■ Task to carry out: The listing that follows must be given again in full and exactly.

■ Source data:
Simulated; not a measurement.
{"formula": "Na2YF6", "space_group": "P-62m", "property": "plasma frequency and Fermi velocity", "method": {"name": "r²SCAN", "program": "The DFT code and BoltzTraP2 26.3.1", "known_error": "In our tests on 28 metals, its plasma frequencies missed the measured ones by 13% in the median and were mostly too high, most of all in the magnets Fe and FeSn, at 1.7 and 2.6 times the measured."}, "notes": ["BoltzTraP2 interpolated the bands from 420 irreducible k-points. The sums over the Fermi surface are at 300 K, without spin–orbit coupling. The plasma frequency is Drude's, unscreened. All electrons are taken to have one mean free path λ, which isn't calculated. Correlations that make electrons heavier are left out.", "These are the figures of the magnetic order that is given, and can change much with that order.", "The remaining notes are on the crystal's structure and ground state.", "r²SCAN can give a metal moments that are too large, or that the real one lacks, and can choose the wrong order."], "caution": "The crystal's structure or ground state is in some doubt; see the notes after the results.", "values": {"plasma_frequency_eV": 0.85, "rms_fermi_velocity_1e5_m_per_s": 0.61, "resistivity_times_mean_free_path_1e-16_ohm_m2": 45.4, "lowest_plasma_frequency_eV": 0.56, "highest_plasma_frequency_eV": 1.24, "resistivity_times_mean_free_path_along_best_axis_1e-16_ohm_m2": 24.0, "resistivity_times_mean_free_path_along_worst_axis_1e-16_ohm_m2": 82.2, "spin_polarisation_of_current_percent": -100}, "structure": {"cell": {"a": 5.972, "c": 3.531}, "sites": [["Na", "2c", "1/3", "2/3", 0], ["Y", "1b", 0, 0, 0.5], ["F", "3f", 0.2508, 0, 0], ["F", "3g", 0.6223, 0, 0.5]], "relaxed_in": "r²SCAN", "starting_structure": "a calculated one from the Alexandria database"}, "ground_state": {"method": "r²SCAN", "program": "dft", "energy_above_hull_meV_per_atom": 70, "magnetic_order": "ferromagnetic", "kind_of_order_is_decided_in_this_method": false}, "notes_on_the_results": {"notes": ["The plasma frequency is 0.56 eV in the ab plane and 1.24 along c, with a root mean square of 0.85.", "The resistivity times λ is 82.2 × 10⁻¹⁶ Ω m² in the ab plane and 24.0 along c, with a harmonic mean of 45.4.", "The mean plasma frequency is 0.00 eV for the majority spin and 0.85 eV for the minority spin, which add in squares. In these sums the two spins have 0.00 and 0.91 states per eV and atom. With one relaxation time, the current's spin polarisation is 100%, in favour of the minority spin.", "The remaining notes are on the crystal's structure and ground state.", "The magnetic order is undecided, since the lowest states are too close to rank with confidence.", "The crystal's carriers and moments are those of holes in its anions' p bands. A functional without exact exchange spreads such holes too far, and so can a hybrid on the same symmetric structure. A real crystal would probably trap them, on single anions or in bonds between two, and not be a magnetic metal."]}, "run_times": {"this_property": ["r²SCAN single point with band energies, 5 runs (9 atoms, 1,600 k-points, spin-polarised): from 14 s (bands at 160 k-points) to 33 s (bands at 320 k-points) on 16 vCPUs, summing to 97 s.", "BoltzTraP2, band interpolation and Boltzmann transport, 3 runs (9 atoms, 7 bands): from 5 s (70 irreducible k-points) to 9 s (420 irreducible k-points) on 4 vCPUs (AMD EPYC), summing to 20 s.", "Together these used 27 vCPU-minutes."]}}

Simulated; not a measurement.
{"formula": "Ba5Sr6Ca", "space_group": "Immm", "property": "Bader charges", "method": {"name": "r²SCAN, with Bader's analysis of the density", "program": "our DFT code", "known_error": "In our tests on over 100 crystals, our DFT code's and VASP's mean charges of an element differed by 0.01 e in the median, and by about 0.3 e at most, in perchlorates, where our DFT code's match a calculation with all the electrons."}, "notes": ["Sites are numbered by element in the order of the structure's list, and are given only where an element's atoms differ by 0.05 e or more.", "A Bader charge is not an oxidation state: in a salt it's usually smaller, and in an alloy it also counts how the atoms share the space.", "Our own script averages the atoms' charges, and gives any maximum of the density on a bond between two like atoms of a non-metal or metalloid to those atoms."], "caution": "Some of these results are doubtful; see the notes after them.", "structure": {"cell": {"a": 4.916, "b": 13.941, "c": 20.859}, "sites": [["Ba", "2a", 0, 0, 0], ["Ba", "4i", 0, 0, 0.3426], ["Ba", "4j", 0.5, 0, 0.1706], ["Sr", "4h", 0, 0.2368, 0.5], ["Sr", "8l", 0, 0.2519, 0.1663], ["Ca", "2d", 0.5, 0, 0.5]], "relaxed_in": "r²SCAN", "starting_structure": "a calculated one from the Alexandria database"}, "values": {"mean_charges_e": null}, "ground_state": {"method": "r²SCAN", "program": "our DFT code", "energy_above_hull_meV_per_atom": 9, "magnetic_order": "ferromagnetic", "kind_of_order_is_decided_in_this_method": false}, "notes_on_the_results": {"notes": ["A run for this analysis departs from the ground state's: a moment differs by 0.50 μB. So one of the two isn't converged, or they are in different states. For that reason its figures, which follow, don't count as the crystal's values.", "Bader charges, in e, as each element's mean: Ba +0.29, Sr −0.04 and Ca −1.20.", "Where an element's atoms differ, their charges by site are: Ba1 +0.31, Ba2 +0.37, Ba3 +0.20, Sr1 +0.17 and Sr2 −0.15.", "The atoms' regions have mean volumes, in Å³, of: Ba 56.0, Sr 59.6 and Ca 77.1.", "The remaining notes are on the crystal's structure and ground state.", "The crystal's relaxation moved far from the starting structure.", "The magnetic order is undecided, since no order with opposed spins was tried. DFT often gives a metal weak moments that the real one lacks, so this one's may not be real."]}, "run_times": {"this_property": ["Our DFT code, r²SCAN single point with Bader charges, 2 runs (12 atoms, 144 k-points, spin-polarised): 2.8 to 3.0 min each on 16 vCPUs (AMD EPYC)."]}}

■ Solved exercise:
Simulated; not a measurement.
{"formula": "Na2YF6", "space_group": "P-62m", "property": "plasma frequency and Fermi velocity", "method": {"name": "r²SCAN", "program": "The DFT code and BoltzTraP2 26.3.1", "known_error": "In our tests on 28 metals, its plasma frequencies missed the measured ones by 13% in the median and were mostly too high, most of all in the magnets Fe and FeSn, at 1.7 and 2.6 times the measured."}, "notes": ["BoltzTraP2 interpolated the bands from 420 irreducible k-points. The sums over the Fermi surface are at 300 K, without spin–orbit coupling. The plasma frequency is Drude's, unscreened. All electrons are taken to have one mean free path λ, which isn't calculated. Correlations that make electrons heavier are left out.", "These are the figures of the magnetic order that is given, and can change much with that order.", "The remaining notes are on the crystal's structure and ground state.", "r²SCAN can give a metal moments that are too large, or that the real one lacks, and can choose the wrong order."], "caution": "The crystal's structure or ground state is in some doubt; see the notes after the results.", "values": {"plasma_frequency_eV": 0.85, "rms_fermi_velocity_1e5_m_per_s": 0.61, "resistivity_times_mean_free_path_1e-16_ohm_m2": 45.4, "lowest_plasma_frequency_eV": 0.56, "highest_plasma_frequency_eV": 1.24, "resistivity_times_mean_free_path_along_best_axis_1e-16_ohm_m2": 24.0, "resistivity_times_mean_free_path_along_worst_axis_1e-16_ohm_m2": 82.2, "spin_polarisation_of_current_percent": -100}, "structure": {"cell": {"a": 5.972, "c": 3.531}, "sites": [["Na", "2c", "1/3", "2/3", 0], ["Y", "1b", 0, 0, 0.5], ["F", "3f", 0.2508, 0, 0], ["F", "3g", 0.6223, 0, 0.5]], "relaxed_in": "r²SCAN", "starting_structure": "a calculated one from the Alexandria database"}, "ground_state": {"method": "r²SCAN", "program": "dft", "energy_above_hull_meV_per_atom": 70, "magnetic_order": "ferromagnetic", "kind_of_order_is_decided_in_this_method": false}, "notes_on_the_results": {"notes": ["The plasma frequency is 0.56 eV in the ab plane and 1.24 along c, with a root mean square of 0.85.", "The resistivity times λ is 82.2 × 10⁻¹⁶ Ω m² in the ab plane and 24.0 along c, with a harmonic mean of 45.4.", "The mean plasma frequency is 0.00 eV for the majority spin and 0.85 eV for the minority spin, which add in squares. In these sums the two spins have 0.00 and 0.91 states per eV and atom. With one relaxation time, the current's spin polarisation is 100%, in favour of the minority spin.", "The remaining notes are on the crystal's structure and ground state.", "The magnetic order is undecided, since the lowest states are too close to rank with confidence.", "The crystal's carriers and moments are those of holes in its anions' p bands. A functional without exact exchange spreads such holes too far, and so can a hybrid on the same symmetric structure. A real crystal would probably trap them, on single anions or in bonds between two, and not be a magnetic metal."]}, "run_times": {"this_property": ["r²SCAN single point with band energies, 5 runs (9 atoms, 1,600 k-points, spin-polarised): from 14 s (bands at 160 k-points) to 33 s (bands at 320 k-points) on 16 vCPUs, summing to 97 s.", "BoltzTraP2, band interpolation and Boltzmann transport, 3 runs (9 atoms, 7 bands): from 5 s (70 irreducible k-points) to 9 s (420 irreducible k-points) on 4 vCPUs (AMD EPYC), summing to 20 s.", "Together these used 27 vCPU-minutes."]}}

Simulated; not a measurement.
{"formula": "Ba5Sr6Ca", "space_group": "Immm", "property": "Bader charges", "method": {"name": "r²SCAN, with Bader's analysis of the density", "program": "our DFT code", "known_error": "In our tests on over 100 crystals, our DFT code's and VASP's mean charges of an element differed by 0.01 e in the median, and by about 0.3 e at most, in perchlorates, where our DFT code's match a calculation with all the electrons."}, "notes": ["Sites are numbered by element in the order of the structure's list, and are given only where an element's atoms differ by 0.05 e or more.", "A Bader charge is not an oxidation state: in a salt it's usually smaller, and in an alloy it also counts how the atoms share the space.", "Our own script averages the atoms' charges, and gives any maximum of the density on a bond between two like atoms of a non-metal or metalloid to those atoms."], "caution": "Some of these results are doubtful; see the notes after them.", "structure": {"cell": {"a": 4.916, "b": 13.941, "c": 20.859}, "sites": [["Ba", "2a", 0, 0, 0], ["Ba", "4i", 0, 0, 0.3426], ["Ba", "4j", 0.5, 0, 0.1706], ["Sr", "4h", 0, 0.2368, 0.5], ["Sr", "8l", 0, 0.2519, 0.1663], ["Ca", "2d", 0.5, 0, 0.5]], "relaxed_in": "r²SCAN", "starting_structure": "a calculated one from the Alexandria database"}, "values": {"mean_charges_e": null}, "ground_state": {"method": "r²SCAN", "program": "our DFT code", "energy_above_hull_meV_per_atom": 9, "magnetic_order": "ferromagnetic", "kind_of_order_is_decided_in_this_method": false}, "notes_on_the_results": {"notes": ["A run for this analysis departs from the ground state's: a moment differs by 0.50 μB. So one of the two isn't converged, or they are in different states. For that reason its figures, which follow, don't count as the crystal's values.", "Bader charges, in e, as each element's mean: Ba +0.29, Sr −0.04 and Ca −1.20.", "Where an element's atoms differ, their charges by site are: Ba1 +0.31, Ba2 +0.37, Ba3 +0.20, Sr1 +0.17 and Sr2 −0.15.", "The atoms' regions have mean volumes, in Å³, of: Ba 56.0, Sr 59.6 and Ca 77.1.", "The remaining notes are on the crystal's structure and ground state.", "The crystal's relaxation moved far from the starting structure.", "The magnetic order is undecided, since no order with opposed spins was tried. DFT often gives a metal weak moments that the real one lacks, so this one's may not be real."]}, "run_times": {"this_property": ["Our DFT code, r²SCAN single point with Bader charges, 2 runs (12 atoms, 144 k-points, spin-polarised): 2.8 to 3.0 min each on 16 vCPUs (AMD EPYC)."]}}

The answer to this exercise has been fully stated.